Question

A quadrilateral is a ______ if and only if its diagonals are perpendicular?

Answer 1

Orthodiagonal quadrilateral (sometimes known as a perpendicular quad)

Explanation:

My immediate thought was 'kite', but orthodiagonal quadrilaterals cover more cases, e.g.:

Any orthodiagonal quadrilateral can be rotated and translated so that one of its diagonals lies along the `x` axis and the other along the `y` axis, intersecting at the origin. Then the vertices are at `(a, 0)`, `(0, b)`, `(-c, 0)` and `(0, -d)` for some non-zero numbers `a`, `b`, `c` and `d`.

If the orthodiagonal quadrilateral is convex then this can be done with `a, b, c, d > 0`.

A bilaterally symmetric convex orthodiagonal quadrilateral is a kite. Any kite can be translated and rotated so that its vertices are `(a, 0)`, `(0, b)`, `(-c, 0)` and `(0, -d)`, where `a, b, c, d > 0` and `a = c`.

If `a=c` and `b=d` then the quadrilateral is a rhombus.

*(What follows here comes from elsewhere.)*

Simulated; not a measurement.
{"material": "amorphous SiO₂/largely crystalline HfO₂ with an oxide layer of 50% Bi and 50% Ge", "family": "dipole layers between amorphous silica and largely crystalline hafnia", "design": {"dopant": "Ge", "codopant": "Bi", "share": 50}, "added_cations_1e14_per_cm2": {"Bi": 3.63, "Ge": 3.63}, "method": "Learned potentials made this structure. NEP89 quenched the two films, and PET-MAD relaxed them, and then, with every mass set to 25 u, melted the middle of the stack at 5000 K, held it at 3200 K for 4.5 ps, cooled it to 1400 K in 9 ps and then to 100 K, and relaxed it. r²SCAN at 500 eV (PAW, Γ point, dipole correction) then relaxed it for up to 12 steps, towards 0.12 eV/Å. Atoms tagged 0 stayed where the potentials put them, and those tagged 2 moved as one body. The undoped stacks' and crystalline oxides' values were calculated beforehand in the DFT code, with the same PAW files. A threshold shift is the vacuum step of a blank, which is the same stack with a layer of HfO₂, less this stack's.", "check_against_measurements": "This method missed its check: for six elements, differences between mean shifts were 0.32 V off, where 0.25 was allowed and predicting no change gives 0.44. That supports a large change's direction, and not its size. The other quantities are unchecked. No measured shift was compared for Bi. No measured shift was compared for Ge.", "limits": "There is no silicon channel, gate metal or fixed charge, and the layer was put at the interface by hand. The potentials have no explicit long-range electrostatics. PET-MAD's energies favour large dipoles more than r²SCAN's do, so it probably exaggerates differences between layers. The slab's free faces can set its gap. The melt's height is fixed by an assumed volume for each oxide, which the added thickness mostly repeats.", "note": "This is one small glass. Its step scatters from glass to glass by 0.6 to 1.2 V, depending on the layer, so only the mean of many is a prediction. A state's shares are as the DFT code divides it among the atoms, and another division would give other shares.", "zero_of_the_shifts": "The blank only adds HfO₂ to HfO₂, which should shift nothing, yet its vacuum step lies 0.26 ± 0.05 V from that of the stack with no layer, for an unknown cause. So the zero of these shifts is unsure by about that much, and those from the blank were mostly more negative than the measured ones.", "threshold_shift_of_all_cells_V": {"mean": -0.493, "standard_error": 0.067, "cells": 128, "mean_from_the_stack_with_no_layer": -0.228}, "r2SCAN": {"vacuum_step_hafnia_less_silica_eV": -0.508, "slab_gap_eV": 3.581, "highest_filled_state_shares": {"Si": 0.0, "O": 0.83, "Hf": 0.04, "Bi": 0.13, "Ge": 0.01}, "lowest_empty_state_shares": {"Si": 0.0, "O": 0.43, "Hf": 0.05, "Bi": 0.47, "Ge": 0.04}, "threshold_shift_V": -1.036, "largest_force_left_eV_per_angstrom": 0.066, "dopants": {"Bi": {"effective_coordination_number": 3.8, "oxygen_bond_angstrom": 2.183, "share_of_its_oxygens_on_Si": 0.0, "share_of_its_oxygens_on_Hf": 0.8}, "Ge": {"effective_coordination_number": 4.06, "oxygen_bond_angstrom": 1.775, "share_of_its_oxygens_on_Si": 0.2, "share_of_its_oxygens_on_Hf": 0.53}}, "Si_O_Si_bridges": 46, "oxygens_on_one_Si": 4, "O_O_bonds": 0}, "structure_from_the_learned_potentials": {"cell_angstrom": [10.5, 10.5, 29.0], "elements": "Si O Si Si Si O O O O Si O O Si O O O O O Si O O Si O O Si Si O Si O Si O O O O Si O O Si O Si O O O Si Si O Si Si Si O Si O O O Si O O O O O O O O Si O O O O O Si O O Hf O Hf O O O O O O Hf O O O Hf Hf O Hf O O Hf Hf Hf O O Hf O Hf O O Hf Hf Hf O Hf O O O Hf O O Hf Hf Hf O O O O O O Hf O O Hf O O O O O O O O O O Hf O O Hf Hf O O O O O Bi O Ge Ge Bi O O O O Ge Bi O O O O Ge O Bi O O O", "tags": "0000100111000100000111001101100111011011100001101100001110011011110010002212121222122121222221112111211221222211221221211221112222211111121111111111111111111111111111", "positions_angstrom": [[8.664, 9.329, 6.117], [10.185, 8.838, 6.056], [7.684, 6.596, 5.97], [7.259, 2.282, 8.396], [8.908, 8.506, 11.002], [2.057, 10.131, 6.038], [5.978, 1.662, 7.602], [2.57, 5.685, 11.24], [4.353, 7.473, 11.858], [2.779, 2.367, 8.961], [9.453, 3.037, 5.123], [3.985, 9.291, 7.513], [4.941, 5.082, 6.143], [10.339, 0.121, 9.213], [10.035, 4.465, 7.372], [1.264, 8.725, 8.101], [8.048, 9.364, 7.637], [1.68, 3.224, 8.169], [7.469, 8.053, 8.436], [3.738, 10.064, 12.391], [3.542, 7.34, 9.366], [2.131, 9.918, 12.256], [6.226, 5.941, 5.627], [8.746, 0.332, 5.506], [5.228, 4.373, 9.081], [3.871, 6.45, 10.696], [8.416, 2.32, 7.28], [9.246, 0.795, 10.234], [4.125, 3.199, 9.239], [5.539, 1.998, 6.056], [4.389, 0.881, 5.786], [0.188, 5.932, 12.377], [10.257, 8.14, 10.167], [7.898, 1.403, 9.594], [3.386, 0.126, 6.827], [2.188, 1.902, 10.381], [0.519, 4.9, 9.859], [2.026, 5.938, 5.99], [8.832, 10.106, 11.249], [4.839, 9.032, 11.755], [6.712, 3.693, 9.016], [6.88, 1.986, 5.133], [7.811, 8.13, 5.368], [4.512, 8.522, 8.814], [0.859, 4.606, 8.286], [10.052, 1.95, 11.036], [1.085, 2.085, 11.534], [1.22, 8.806, 6.48], [1.096, 5.052, 11.384], [5.044, 5.377, 10.342], [9.922, 4.499, 5.743], [8.8, 5.603, 5.348], [1.813, 5.718, 7.591], [5.887, 7.891, 8.295], [9.657, 6.717, 13.354], [1.242, 3.587, 12.117], [6.162, 9.153, 12.662], [4.932, 5.23, 7.746], [3.539, 5.602, 5.524], [1.807, 9.548, 10.696], [1.438, 0.883, 12.601], [0.9, 5.006, 5.227], [4.917, 9.404, 10.159], [0.717, 9.265, 9.51], [7.724, 8.036, 10.017], [8.59, 5.898, 14.202], [4.967, 3.49, 5.832], [1.839, 7.519, 5.737], [1.626, 8.814, 13.326], [8.409, 1.913, 5.709], [7.998, 6.759, 7.584], [3.024, 1.074, 8.071], [6.24, 5.273, 22.351], [7.351, 3.523, 22.061], [4.817, 10.48, 19.522], [10.073, 0.021, 21.863], [1.269, 0.072, 18.347], [7.682, 1.774, 23.875], [8.372, 6.989, 18.209], [4.873, 1.771, 23.827], [10.072, 3.516, 21.859], [3.575, 0.02, 23.45], [0.763, 5.335, 20.19], [2.103, 0.02, 22.058], [7.353, 0.025, 22.061], [2.092, 8.653, 18.364], [0.988, 1.77, 22.34], [8.749, 5.344, 20.094], [0.99, 8.77, 22.343], [2.431, 8.771, 23.873], [2.43, 1.773, 23.866], [8.827, 3.52, 23.448], [0.99, 5.269, 22.341], [10.143, 3.733, 19.832], [3.49, 4.998, 19.502], [2.962, 0.809, 15.664], [6.24, 8.775, 22.349], [5.968, 5.228, 20.202], [9.895, 7.032, 19.721], [8.648, 3.529, 18.45], [4.824, 0.023, 21.867], [4.405, 6.769, 19.597], [9.564, 3.156, 16.717], [8.827, 0.023, 23.45], [7.684, 5.272, 23.877], [1.971, 1.796, 17.468], [10.125, 1.771, 23.819], [4.874, 5.272, 23.826], [2.102, 7.02, 22.059], [6.237, 1.774, 22.35], [7.316, 5.38, 16.497], [8.92, 8.896, 16.688], [3.576, 7.02, 23.451], [3.573, 3.52, 23.45], [10.304, 10.497, 19.779], [10.07, 7.019, 21.859], [4.874, 8.77, 23.823], [10.064, 5.099, 16.418], [2.43, 5.27, 23.872], [1.562, 8.939, 16.24], [0.246, 1.624, 16.198], [8.83, 7.021, 23.451], [7.684, 8.777, 23.876], [0.476, 1.849, 20.294], [4.669, 3.379, 19.737], [3.512, 1.895, 18.884], [4.822, 7.021, 21.866], [10.125, 5.269, 23.816], [4.822, 3.521, 21.868], [2.102, 3.522, 22.054], [10.126, 8.766, 23.819], [5.544, 10.385, 15.214], [5.35, 2.632, 15.759], [6.228, 9.101, 19.817], [5.758, 1.69, 20.304], [7.766, 9.391, 18.376], [3.584, 8.719, 19.853], [7.352, 7.024, 22.066], [8.861, 6.732, 16.098], [7.324, 5.213, 18.642], [0.722, 3.257, 18.118], [8.929, 8.86, 19.896], [2.65, 3.357, 16.257], [0.895, 8.701, 20.17], [3.251, 7.054, 17.876], [5.438, 6.339, 16.027], [2.197, 6.209, 15.195], [4.004, 9.879, 15.905], [6.686, 9.349, 14.338], [1.778, 5.46, 17.228], [3.792, 8.373, 15.026], [5.766, 6.677, 18.095], [8.868, 7.772, 12.407], [0.585, 7.192, 18.076], [6.399, 2.089, 17.054], [10.033, 10.07, 15.293], [6.809, 7.846, 15.346], [8.854, 0.508, 18.571], [10.36, 7.544, 14.636], [8.174, 10.172, 14.233], [1.971, 7.901, 14.871], [6.008, 3.465, 18.184], [3.659, 2.556, 14.666], [3.864, 9.8, 17.646], [7.92, 2.173, 16.236], [6.216, 0.513, 17.897]]}, "structure_after_r2SCAN": {"cell_angstrom": [10.5, 10.5, 29.0], "elements": "Si O Si Si Si O O O O Si O O Si O O O O O Si O O Si O O Si Si O Si O Si O O O O Si O O Si O Si O O O Si Si O Si Si Si O Si O O O Si O O O O O O O O Si O O O O O Si O O Hf O Hf O O O O O O Hf O O O Hf Hf O Hf O O Hf Hf Hf O O Hf O Hf O O Hf Hf Hf O Hf O O O Hf O O Hf Hf Hf O O O O O O Hf O O Hf O O O O O O O O O O Hf O O Hf Hf O O O O O Bi O Ge Ge Bi O O O O Ge Bi O O O O Ge O Bi O O O", "tags": "0000100111000100000111001101100111011011100001101100001110011011110010002212121222122121222221112111211221222211221221211221112222211111121111111111111111111111111111", "positions_angstrom": [[8.664, 9.329, 6.117], [10.185, 8.838, 6.056], [7.684, 6.596, 5.97], [7.259, 2.282, 8.396], [8.909, 8.545, 10.979], [2.057, 10.131, 6.038], [5.978, 1.662, 7.602], [2.569, 5.678, 11.232], [4.339, 7.503, 11.818], [2.788, 2.373, 8.953], [9.453, 3.037, 5.123], [3.985, 9.291, 7.513], [4.941, 5.082, 6.143], [10.304, 0.146, 9.147], [10.035, 4.465, 7.372], [1.264, 8.725, 8.101], [8.048, 9.364, 7.637], [1.68, 3.224, 8.169], [7.469, 8.053, 8.436], [3.702, 10.097, 12.335], [3.539, 7.334, 9.345], [2.101, 9.94, 12.171], [6.226, 5.941, 5.627], [8.746, 0.332, 5.506], [5.233, 4.375, 9.08], [3.863, 6.456, 10.682], [8.416, 2.32, 7.28], [9.242, 0.821, 10.197], [4.14, 3.193, 9.223], [5.539, 1.998, 6.056], [4.389, 0.881, 5.786], [0.143, 5.945, 12.297], [10.252, 8.174, 10.14], [7.87, 1.402, 9.594], [3.386, 0.126, 6.827], [2.201, 1.935, 10.378], [0.515, 4.899, 9.845], [2.026, 5.938, 5.99], [8.856, 10.142, 11.223], [4.813, 9.068, 11.716], [6.718, 3.7, 9.003], [6.88, 1.986, 5.133], [7.811, 8.13, 5.368], [4.512, 8.522, 8.814], [0.859, 4.606, 8.286], [10.05, 1.995, 10.961], [1.068, 2.106, 11.5], [1.22, 8.806, 6.48], [1.087, 5.059, 11.368], [5.038, 5.375, 10.342], [9.922, 4.499, 5.743], [8.8, 5.603, 5.348], [1.813, 5.718, 7.591], [5.887, 7.891, 8.295], [9.619, 6.722, 13.282], [1.222, 3.598, 12.109], [6.164, 9.208, 12.554], [4.932, 5.23, 7.746], [3.539, 5.602, 5.524], [1.813, 9.631, 10.596], [1.393, 0.893, 12.552], [0.9, 5.006, 5.227], [4.891, 9.438, 10.122], [0.692, 9.304, 9.474], [7.722, 8.051, 10.012], [8.504, 5.941, 14.085], [4.967, 3.49, 5.832], [1.839, 7.519, 5.737], [1.565, 8.769, 13.128], [8.409, 1.913, 5.709], [7.998, 6.759, 7.584], [3.024, 1.074, 8.071], [6.062, 5.339, 22.081], [7.174, 3.589, 21.791], [4.649, 10.543, 19.266], [9.895, 0.087, 21.593], [1.075, 0.118, 18.059], [7.505, 1.84, 23.605], [8.195, 7.057, 17.991], [4.696, 1.836, 23.557], [9.894, 3.582, 21.589], [3.398, 0.086, 23.18], [0.598, 5.399, 19.901], [1.926, 0.086, 21.788], [7.176, 0.091, 21.791], [1.933, 8.707, 18.121], [0.811, 1.836, 22.07], [8.593, 5.405, 19.844], [0.812, 8.836, 22.072], [2.254, 8.837, 23.602], [2.253, 1.839, 23.596], [8.65, 3.586, 23.178], [0.812, 5.335, 22.071], [9.988, 3.788, 19.563], [3.33, 5.068, 19.273], [2.804, 0.846, 15.382], [6.063, 8.84, 22.079], [5.801, 5.301, 19.945], [9.725, 7.105, 19.458], [8.482, 3.584, 18.204], [4.646, 0.089, 21.597], [4.251, 6.833, 19.338], [9.378, 3.205, 16.464], [8.65, 0.089, 23.18], [7.507, 5.338, 23.607], [1.812, 1.816, 17.188], [9.948, 1.837, 23.549], [4.697, 5.338, 23.555], [1.924, 7.086, 21.789], [6.06, 1.84, 22.08], [7.25, 5.426, 16.284], [8.853, 9.014, 16.491], [3.399, 7.086, 23.181], [3.396, 3.586, 23.18], [10.139, 10.574, 19.51], [9.893, 7.085, 21.589], [4.696, 8.836, 23.552], [9.974, 5.131, 16.221], [2.253, 5.336, 23.601], [1.542, 9.002, 16.007], [0.029, 1.635, 15.912], [8.652, 7.087, 23.18], [7.506, 8.843, 23.606], [0.327, 1.908, 20.034], [4.489, 3.442, 19.478], [3.337, 1.978, 18.586], [4.645, 7.087, 21.596], [9.948, 5.335, 23.546], [4.645, 3.587, 21.597], [1.925, 3.588, 21.784], [9.948, 8.832, 23.548], [5.392, 10.464, 15.024], [5.128, 2.756, 15.537], [6.063, 9.172, 19.526], [5.573, 1.76, 20.035], [7.609, 9.527, 18.108], [3.415, 8.787, 19.616], [7.174, 7.09, 21.796], [8.83, 6.813, 15.987], [7.165, 5.259, 18.41], [0.541, 3.242, 17.847], [8.768, 8.949, 19.606], [2.396, 3.378, 15.935], [0.722, 8.751, 19.9], [3.074, 7.113, 17.656], [5.404, 6.358, 15.732], [2.171, 6.196, 14.973], [3.842, 9.918, 15.674], [6.623, 9.469, 14.244], [1.667, 5.47, 16.999], [3.727, 8.386, 14.812], [5.591, 6.692, 17.807], [8.871, 7.844, 12.388], [0.38, 7.248, 17.754], [6.21, 2.179, 16.792], [9.963, 10.156, 15.059], [6.758, 7.954, 15.214], [8.678, 0.646, 18.345], [10.357, 7.516, 14.541], [8.053, 10.388, 14.141], [1.91, 7.889, 14.692], [5.833, 3.548, 17.932], [3.488, 2.61, 14.38], [3.706, 9.869, 17.415], [7.714, 2.298, 15.958], [6.049, 0.604, 17.634]]}, "run_times": ["melt and quench of 2 cells with the learned potential PET-MAD, 64 runs (166 atoms): 2,166 to 7,622 s each on 4 vCPUs (AMD EPYC, Intel Xeon).", "r²SCAN relaxation, 128 runs (166 atoms): 136 to 1,329 s each on 16 vCPUs (AMD EPYC, Intel Xeon).", "HSE06 single point, 4 runs (166 atoms): 404 to 640 s each on 16 vCPUs (AMD EPYC, Intel Xeon)."]}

If `a=b=c=d` then the quadrilateral is a square.

Answer 2

Rhombus, Square

Answer 3

There is not enough information to decide which single quadrilateral this could be.

Explanation:

It could be an irregular quadrilateral whose diagonals happen to intersect at 90°.

Similarly a trapezium, concave quadrilateral, kite, rhombus or square.

It is not given whether the diagonals are equal, or bisect each other, are line of symmetry of the quadrilateral in questions, nor whether the quad itself has equal or parallel sides.

There are therefore multiple possibilities.